Priced at £80,000, the statue aimed to put the town ‘on the map’ after three years of construction, but a petition has now been launched to have it removed.

So far 460 people have signed the petition calling to remove the artwork ‘with immediate effect’, with one person referring to it as ‘an offence to God’.

The online petition was started by Scott Moran, who said that it has also been shared with Cornwall Council, although the council was not involved with the project.

One man suggested it would be a good local meeting place, commenting: ‘Meet me by the pork sword in town.’

Another added: ‘It looks just like a kebab – it’s become a bit of an embarrassment.’

Among those who signed the petition was one resident called it an ‘offence to god.’

One resident stated: ‘A commissioned artwork shouldn’t have any religious connotations which are now being imposed upon the town of St Austell.

‘This is an offence not only to members of the public but also to God. Just imagine the amount of good that could have come from that £80,000 could have fed and homed homeless people.’

Another resident added: ‘I do not believe this ‘statue’ represents the town or its heritage.

‘Not representative’: One critic said the artwork did not celebrate the town or its heritage

‘The China clay industry could have been better represented and I for one do not want to be confronted by what is supposed to be an ‘earth goddess’ every time I walk through Aylmer Square.

‘I hope this petition is successful and the statue is taken down swiftly.’

Another said: ‘Our town is named after a saint of the Christian faith, not a so-called earth goddess.

‘What a waste of money anyway at these times of personal financial difficulty for so many. In a way, I am glad it doesn’t claim to represent the Saint as it would be a total misrepresentation of all the monks stood for.’

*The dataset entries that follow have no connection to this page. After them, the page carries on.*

Ca 4.788 26.09 17.751
Ca 2.394 3.973 18.112
O 4.788 3.971 18.112
Ca 2.394 16.207 18.172
O 4.788 16.207 18.172
Ca 2.394 28.414 18.227
O 4.788 28.415 18.227
O 2.394 6.326 18.594
Ca 4.788 6.325 18.594
O 2.394 18.558 18.653
Ca 4.788 18.557 18.653
O 2.394 30.738 18.702
Na 4.788 31.042 18.764
O 2.394 32.052 18.971
Ca 2.394 8.676 19.075
O 4.788 8.675 19.075
Ca 2.394 20.908 19.134
O 4.788 20.908 19.134
O 0.228 1.97 6.648
Na 2.442 1.645 7.461
O 4.809 1.225 7.748
Ca 4.78 3.754 8.338
O 2.4 3.729 8.372
Ca 2.393 5.997 8.779
O 4.788 5.99 8.807
Ca 4.788 8.306 9.248
O 2.394 8.305 9.275
Ca 2.394 10.627 9.726
O 4.788 10.623 9.749
O 2.474 0.82 9.89
Na 4.832 0.687 10.025
O 4.506 35.364 10.061
O 2.394 12.956 10.229
Ca 4.788 12.959 10.209
Ca 2.396 3.136 10.61
O 4.795 3.119 10.583
Ca 2.394 15.301 10.688
O 4.788 15.296 10.708
O 2.396 5.456 11.085
Ca 4.79 5.462 11.102
O 2.394 17.642 11.187
Ca 4.788 17.646 11.168
Ca 2.395 7.794 11.569
O 4.789 7.791 11.555
Ca 2.394 19.995 11.641
O 4.788 19.989 11.667
O 2.394 11.035 19.505
Ca 4.788 11.029 19.531
O 2.394 23.232 19.617
Ca 4.788 23.23 19.603
Ca 2.394 13.378 20.005
O 4.788 13.382 19.985
Ca 2.393 25.562 20.07
O 4.787 25.568 20.087
O 2.394 15.727 20.465
Ca 4.788 15.723 20.485
O 2.387 27.905 20.589
Ca 4.786 27.888 20.562
O 4.788 18.068 20.943
Ca 2.394 18.064 20.963
Na 2.351 30.337 21.147
O 5.07 31.484 21.111
O 4.708 30.204 21.283
O 2.394 20.401 21.424
Ca 4.789 20.397 21.446
Ca 2.394 22.718 21.924
O 4.789 22.718 21.897
O 2.394 25.034 22.365
Ca 4.79 25.027 22.393
Ca 2.403 27.27 22.834
O 4.782 27.294 22.8
O 2.373 29.799 23.425
Na 4.741 29.378 23.711
O 2.166 29.054 24.524

A (112) slab (60 Ca, 10 Na and 80 O atoms, net moment 10 μB), relaxed in r2SCAN with the first 56 atoms held:
150
Lattice="4.7884 0 0 0 35.4217 0 0 0 26.7012" pbc="T T F"
Ca 0 27.6 11.252
O 2.394 27.602 11.252
Ca 0 10.636 11.354
O 2.394 10.635 11.354
O 0 29.951 11.573
Ca 2.394 29.951 11.573
O 0 13.012 11.678
Ca 2.394 13.013 11.678
O 2.394 32.301 11.893
Na 0 32.608 11.935
Ca 0 15.39 12.002
O 2.394 15.389 12.002
O 2.394 33.63 12.075
O 0 17.767 12.327
Ca 2.394 17.767 12.327
O 0 34.948 12.254
Na 2.394 0.548 12.394
O 0 0.855 12.436
Ca 0 20.144 12.651
O 2.394 20.144 12.651
Ca 0 3.205 12.756
O 2.394 3.205 12.756
O 0 22.521 12.975
Ca 2.394 22.521 12.975
O 0 5.554 13.077
Ca 2.394 5.556 13.077
Ca 0 24.898 13.3
O 2.394 24.897 13.299
Ca 0 7.935 13.402
O 2.394 7.936 13.402
O 0 27.279 13.624
Ca 2.394 27.277 13.624
O 0 10.311 13.726
Ca 2.394 10.312 13.726
Ca 0 29.627 13.945
O 2.394 29.627 13.945
Ca 0 12.689 14.05
O 2.394 12.689 14.05
O 0 31.977 14.265
Na 2.394 32.284 14.307
O 0 15.066 14.375
Ca 2.394 15.066 14.375
O 0 33.306 14.447
O 2.394 34.625 14.627
Ca 0 17.443 14.699
O 2.394 17.443 14.699
Na 0 0.225 14.766
O 2.394 0.531 14.808
O 0 19.82 15.023
Ca 2.394 19.82 15.023
O 0 2.881 15.129
Ca 2.394 2.882 15.129
Ca 0 22.197 15.347
O 2.394 22.198 15.348
Ca 0 5.232 15.449
O 2.394 5.23 15.449
O 0 2.039 6.563
Na 2.394 1.767 7.393
O 0 18.714 7.594
Ca 2.394 18.719 7.561
O 0 1.482 7.783
Ca 0 20.93 7.965
O 2.394 20.909 7.977
Ca 0 3.929 8.145
O 2.394 3.901 8.152
Ca 2.394 23.246 8.28
O 0 23.26 8.299
O 0 6.246 8.4
Ca 2.394 6.232 8.386
O 0 32.538 8.382
Ca 0 25.579 8.591
O 2.394 25.585 8.616
Ca 0 8.59 8.69
O 2.394 8.596 8.718
O 0 27.942 8.929
Ca 2.394 27.927 8.904
Ca 2.394 10.944 9.012
O 0 10.95 9.031
O 2.394 35.261 9.223
Ca 0 13.302 9.334
Ca 0 30.233 9.268
O 2.394 30.26 9.295
Na 2.394 32.617 9.296
O 2.394 13.305 9.358
O 0 33.001 9.645
O 0 15.626 9.698
Ca 2.394 15.62 9.676
Na 0 0.209 9.785
Ca 0 18.017 9.793
O 2.394 18.042 9.789
O 2.394 0.924 10.02
O 0 20.499 10.283
Ca 2.394 20.484 10.297
Ca 2.394 3.503 10.419
O 0 3.61 10.43
Ca 0 22.868 10.621
O 2.394 22.865 10.6
Ca 0 5.906 10.732
O 2.394 5.898 10.715
O 0 25.241 10.922
Ca 2.394 25.238 10.941
O 0 8.282 11.032
Ca 2.394 8.265 11.036
O 0 24.551 15.67
Ca 2.394 24.568 15.665
O 0 7.591 15.779
Ca 2.394 7.594 15.76
Ca 0 26.926 15.97
O 2.394 26.935 15.986
Ca 0 9.965 16.08
O 2.394 9.968 16.102
O 0 29.222 16.272
Ca 2.394 29.33 16.282
O 0 12.333 16.418
Ca 2.394 12.349 16.404
O 2.394 31.909 16.682
Ca 0 14.815 16.908
O 2.394 14.791 16.913
Na 0 32.624 16.916
O 0 17.207 17.003
Ca 2.394 17.212 17.025
O 0 35.253 17.056
O 2.394 19.527 17.343
Na 2.394 0.216 17.405
Ca 0 2.6 17.433
O 2.394 2.573 17.406
Ca 0 19.53 17.367
O 2.394 32.994 17.478
O 0 21.882 17.67
Ca 2.394 21.889 17.689
O 0 4.891 17.772
Ca 2.394 4.905 17.797
Ca 0 24.243 18.011
O 2.394 24.237 17.983
O 2.394 7.248 18.085
Ca 0 7.253 18.111
O 0 0.294 18.319
O 0 26.587 18.301
Ca 2.394 26.601 18.316
O 0 9.573 18.403
Ca 2.394 9.587 18.421
O 2.394 28.931 18.549
Ca 0 28.903 18.556
Ca 0 11.903 18.736
O 2.394 11.923 18.724
O 0 31.351 18.918
O 0 14.119 19.107
Ca 2.394 14.114 19.14
Na 2.394 31.065 19.308
O 0 30.793 20.139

And another resident said it would be better to have something to pay tribute to D-Day veteran Harry Billinge, who lived in the town and died in April: ‘St Austell doesn’t need a badly bodged-up pagan idol watching over the town’s inhabitants.

‘The town would be better off with a statue honouring a great man of God like Harry Billinge. A humble man who gave so much to St Austell town and his country.’

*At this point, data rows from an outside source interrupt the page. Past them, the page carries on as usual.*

Relaxed crystal structures

CaFe2Cl6 (C2/m), relaxed in r2SCAN+U+rVV10:
{"group": "C2/m", "cell": {"a": 6.492, "b": 11.108, "c": 5.893, "beta": 90.06}, "sites": [["Ca", "2a", 0, 0, 0], ["Fe", "4g", 0, 0.3325, 0], ["Cl", "4i", 0.3574, 0, 0.7621], ["Cl", "8j", 0.1765, 0.1802, 0.2386]]}

FeWCl5 (C2/m), relaxed in r2SCAN+U+rVV10:
{"group": "C2/m", "cell": {"a": 6.29, "b": 17.772, "c": 6.194, "beta": 109.67}, "sites": [["Fe", "4g", 0, 0.193, 0], ["W", "4g", 0, 0.4028, 0], ["Cl", "4i", 0.7387, 0, 0.248], ["Cl", "8j", 0.756, 0.3966, 0.2373], ["Cl", "8j", 0.2393, 0.3007, 0.2358]]}

FeWCl5 (C2/m), relaxed in r2SCAN+U+rVV10:
{"group": "C2/m", "cell": {"a": 6.288, "b": 18.088, "c": 6.163, "beta": 109.42}, "sites": [["Fe", "4g", 0, 0.1935, 0], ["W", "4g", 0, 0.3996, 0], ["Cl", "4i", 0.727, 0, 0.2373], ["Cl", "8j", 0.7553, 0.3945, 0.2398], ["Cl", "8j", 0.2394, 0.2998, 0.2362]]}

CsFeCl4 (Cmcm), relaxed in r2SCAN+U+rVV10:
{"group": "Cmcm", "cell": {"a": 4.932, "b": 14.75, "c": 9.828}, "sites": [["Cs", "4c", 0, 0.3196, 0.25], ["Fe", "4a", 0, 0, 0], ["Cl", "4b", 0.5, 0, 0], ["Cl", "4c", 0, 0.0019, 0.25], ["Cl", "8f", 0, 0.1546, 0.9969]]}

Tl2FeCl5 (P4/mmm), relaxed in r2SCAN+U+rVV10:
{"group": "P4/mmm", "cell": {"a": 6.877, "c": 4.758}, "sites": [["Tl", "2e", 0, 0.5, 0.5], ["Fe", "1a", 0, 0, 0], ["Cl", "1b", 0, 0, 0.5], ["Cl", "4j", 0.2432, 0.2432, 0]]}

Cs2FeCl5 (P4/mmm), relaxed in r2SCAN+U+rVV10:
{"group": "P4/mmm", "cell": {"a": 7.25, "c": 4.927}, "sites": [["Cs", "2e", 0, 0.5, 0.5], ["Fe", "1a", 0, 0, 0], ["Cl", "1b", 0, 0, 0.5], ["Cl", "4j", 0.2309, 0.2309, 0]]}

Cs3Fe2Cl9 (C2/m), relaxed in r2SCAN+U+rVV10:
{"group": "C2/m", "cell": {"a": 15.271, "b": 5.044, "c": 11.378, "beta": 118.14}, "sites": [["Cs", "2d", 0, 0.5, 0.5], ["Cs", "4i", 0.6568, 0, 0.0107], ["Fe", "4i", 0.0902, 0, 0.2644], ["Cl", "2a", 0, 0, 0], ["Cl", "4i", 0.5802, 0, 0.2468], ["Cl", "4i", 0.1581, 0, 0.4848], ["Cl", "4i", 0.9252, 0, 0.2321], ["Cl", "4i", 0.2337, 0, 0.2435]]}

FeMoCl6 (P-62m), relaxed in r2SCAN+U+rVV10:
{"group": "P-62m", "cell": {"a": 6.136, "c": 12.16}, "sites": [["Mo", "2e", 0, 0, 0.1273], ["Fe", "2e", 0, 0, 0.3768], ["Cl", "3f", 0.3142, 0, 0], ["Cl", "6i", 0.6911, 0, 0.256], ["Cl", "3g", 0.3044, 0, 0.5]]}

Tl2FeCl5 (Cmcm), relaxed in r2SCAN+U+rVV10:
{"group": "Cmcm", "cell": {"a": 10.431, "b": 9.236, "c": 9.449}, "sites": [["Tl", "8g", 0.241, 0.242, 0.25], ["Fe", "4a", 0, 0, 0], ["Cl", "4c", 0, 0.9435, 0.25], ["Cl", "8e", 0.2284, 0, 0], ["Cl", "8f", 0, 0.2509, 0.0438]]}

TlFeCl3 (Cmmm), relaxed in r2SCAN+U+rVV10:
{"group": "Cmmm", "cell": {"a": 6.885, "b": 6.972, "c": 4.948}, "sites": [["Tl", "2a", 0, 0, 0], ["Fe", "2c", 0.5, 0, 0.5], ["Cl", "2b", 0.5, 0, 0], ["Cl", "4f", 0.25, 0.25, 0.5]]}

FeWCl6 (Cm), relaxed in r2SCAN+U+rVV10:
{"group": "Cm", "cell": {"a": 6.172, "b": 10.661, "c": 11.945, "beta": 90.47}, "sites": [["Fe", "2a", 0, 0, 0], ["Fe", "2a", 0.0049, 0, 0.2254], ["W", "2a", 0.0105, 0, 0.7387], ["W", "2a", 0.0112, 0, 0.4871], ["Cl", "2a", 0.3174, 0, 0.1139], ["Cl", "2a", 0.3283, 0, 0.6166], ["Cl", "2a", 0.6995, 0, 0.8582], ["Cl", "2a", 0.7032, 0, 0.3607], ["Cl", "4b", 0.1614, 0.1528, 0.3605], ["Cl", "4b", 0.1632, 0.1542, 0.8568], ["Cl", "4b", 0.3464, 0.3419, 0.1155], ["Cl", "4b", 0.35, 0.3427, 0.6173]]}

Cs2FeCl5 (P4/mmm), relaxed in r2SCAN+rVV10:
{"group": "P4/mmm", "cell": {"a": 7.245, "c": 4.913}, "sites": [["Cs", "2e", 0, 0.5, 0.5], ["Fe", "1a", 0, 0, 0], ["Cl", "1b", 0, 0, 0.5], ["Cl", "4j", 0.2304, 0.2304, 0]]}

Described online as resembling a ‘giant Native American totem’, the statue is the crowning piece of the Austell Project’s Whitegold Ceramic Art Trail.

The project aims to ‘work with creative people, to make innovative and activated public spaces that use art and design to celebrate the culture of clay country, adding to a sense of place.’

The 11.5m statue was intended to ‘visually connect with St Austell’s rich China clay heritage’

The statue stands taller than two double decker buses and was designed Ms Brown to ‘visually connect with St Austell’s rich China clay heritage’.

While some admired the design, many locals slated the statue online, with one woman posting: ‘Probably the most laughable thing in Cornwall. What a total joke.

‘Did the residents actually pay for this? Kinda says it all really about the decision makers.’

St Austell and Newquay MP Steve Double has also laid into the debate.

He said: ‘I appreciate art is subjective.

‘I appreciate that there may be some people who like this statue, however clearly there are many who don’t.

‘Personally, if I were involved in choosing something that reflects St Austell’s identity, heritage and history, I think it is fair to say I would not have chosen this design.’

Artist Sandy Brown explained: ‘I really wanted this sculpture to make an impact and for it to visually connect with St Austell’s rich China clay heritage.

‘The Earth Goddess is made of the product, clay, which is so intrinsic to this place.

‘It’s my hope that she celebrates the town’s unique history and represents our collective and eternal roots with the environment, nature and mother earth.’